Abraham Frumkin

Abraham Frumkin (Hebrew: אברהם פרומקין; 1873–1940) was a Jewish author, journalist, and anarchist.

Born in Jerusalem, Frumkin was the son of Israel Dov Frumkin, a pioneer of Hebrew journalism, and the brother of Gad Frumkin, who would serve as a judge on the Supreme Court of Palestine during the British Mandate era. He spent a year in Jaffa as an Arabic teacher before moving to Istanbul in 1891 to study law, but did not graduate due to lack of funds. In 1893 he went to New York City and came in contact with anarchist ideas for the first time. By 1894 he had returned to Constantinople with many anarchist books and propaganda material. The house of Moses Schapiro from South Russia and his wife Nastia, was a space for young activists, such as himself. Schapiro, who fled from Russia because of his revolutionary activities, was inflamed by Frumkin's new ideas and went together with Frumkin to Paris and London. In those places, Frumkin took all the books he could get about anarchism – Kropotkin, Reclus, Malatesta – back home.

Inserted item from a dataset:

Simulation summary

Within PBE0@PBE, ordered CdS0.25Se0.5Te0.25 in Pmm2 is found to have a theoretical energy gap of 2.0 eV. HfSn3O8 in Cmmm was studied in HSE06, where its theoretical energy gap equals 3.7 eV. Within PBE, Mg2ZnO3 in P-6m2 (under uniaxial strain of +2.4% in the [1-100] direction, other dimensions fixed) is found to have a theoretical energy gap of 1.7 eV. PtSn4 in Ccce (ε_biax = +1.5% in the (001) plane, all other strains zero) was studied in AM05, where its theoretical energy gap equals 0.0 eV. Experiment gives unstrained PtSn4 (orthorhombic PtSn4 type, Ccce) a band gap of 0 eV (metallic, no gap). Within HSE06, Sn2TiS5Se in P3m1 (remark: doubtful: the step to a band edge, which was taken from another method's bands, may not hold here) is found to have a theoretical energy gap of 0.8 eV. Within GW (G0W0@PBE), tetragonal BaTiO3 ((001) in-plane biaxial strain of -2%) is found to have a theoretical energy gap of 3.6 eV. Experiment gives unstrained BaTiO3 (tetragonal, P4mm) a band gap of 3.3 eV. Within HSE06@PBE, rutile SnO2 in P42/mnm (+3.6% biaxial strain in the (001) plane, other dimensions held) is found to have a theoretical energy gap of 2.1 eV. In experiments on unstrained SnO2 (rutile, P42/mnm), the band gap is 3.5 eV. zinc-blende SiGe in F-43m was studied in MS2, where its theoretical energy gap equals 0.9 eV. Experimentally, Si0.5Ge0.5 (alloy, amorphous) has an optical gap of 1.43 eV (film, hydrogenated a-Si,Ge:H, about 50 at.% Ge, magnetron sputtered, Tauc plot). Within GW (G0W0@PBE), anatase TiO2 in I41/amd (+4.5% shear strain between [110] and [001]) is found to have a theoretical energy gap of 3.6 eV. Experiment gives unstrained TiO2 (anatase, I41/amd) a band gap of 3.14 eV (powder, single-beam photoacoustic spectroscopy). Within r²SCAN, ordered W0.25Mo0.75C in P63/mmc ((0001) in-plane biaxial strain of -1.2%) is found to have a theoretical energy gap of 0.0 eV. alpha-NaN3 (under 3 GPa) was studied in rev-vdW-DF2, where its theoretical energy gap equals 4.2 eV. Within PBEsol0, LiC in Immm (+3% uniaxial strain along [001]) is found to have a theoretical energy gap of 5.2 eV. chalcopyrite BeSnAs2 was studied in LDA (VWN), where its theoretical energy gap equals 0.6 eV. NaCaIn3P4 in P-43m was studied in PBE+D4, where its theoretical energy gap equals 0.6 eV. Li2TiWO6 in R3 (at 3 GPa) was studied in MS2, where its theoretical energy gap equals 3.9 eV. CuSbSe2 in Immm was studied in rev-vdW-DF2, where its theoretical energy gap equals 0.0 eV. Experimentally, CuSbSe2 (Pnma) has an optical gap of 1.04 eV (taken as an indirect gap, at an unstated temperature, by diffuse reflectance, on a powder). GeHfO3 in Pm-3m was studied in PBE, where its theoretical energy gap equals 1.4 eV. Within PBE, MgZnO2 in Cm is found to have a theoretical energy gap of 1.9 eV. Experiment gives MgZnO2 (alloy, P63mc) a band gap of 4.5 eV (film). Within LDA, Nb2W3C2N3 in Pm (+3% biaxial strain in the (010) plane, other dimensions held) is found to have a theoretical energy gap of 0.0 eV. Within r²SCAN, ordered Sn0.25Si0.75C in P-43m (-2.4% uniaxial strain parallel to [111]) is found to have a theoretical energy gap of 1.9 eV. ordered ZnSe0.5Te0.5 in P3m1 was studied in HSE06@PBE, where its theoretical energy gap equals 1.4 eV. Experimentally, ZnSe0.5Te0.5 (alloy, F-43m) has a band gap of 2.3 eV. Within PBEsol, Au2PdInSn4 in P2/m ((001) in-plane biaxial strain of +0.75%) is found to have a theoretical energy gap of 0.0 eV. ordered GaP0.375As0.625 in Amm2 was studied in HSE06@PBE, where its theoretical energy gap equals 1.7 eV. monoclinic Ag3VO4 was studied in HSE06, where its theoretical energy gap equals 2.1 eV.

In 1896 Abraham Frumkin, still a young man, moved from Constantinople to London. He became a friend of Rudolf Rocker. Together in 1896, they decided to go to London to open a print shop for Yiddish anarchist booklets. Many years later he wrote a book about this time titled From The Spring Period of Jewish Socialism.

Schapiro had to return to Constantinople in 1897. He left his print shop to Frumkin, who decided to publish his own little paper Der Propagandist (11 issues) ending in 1897. After living briefly in British cities Liverpool and Leeds (1898) Frumkin stayed in Paris for one year. In 1899 he again went to America 1899. Schapiro was later engaged in the Russian Revolution of 1917 and co-founded in 1922/23 the International Workers' Association in Berlin.

Frumkin returned to the US, where he died in 1940.[1]

References

  1. "Abraham Frumkin, Author and Journalist, Dies at 67". Jewish Telegraphic Agency. 20 March 2015. Retrieved 2017-06-28.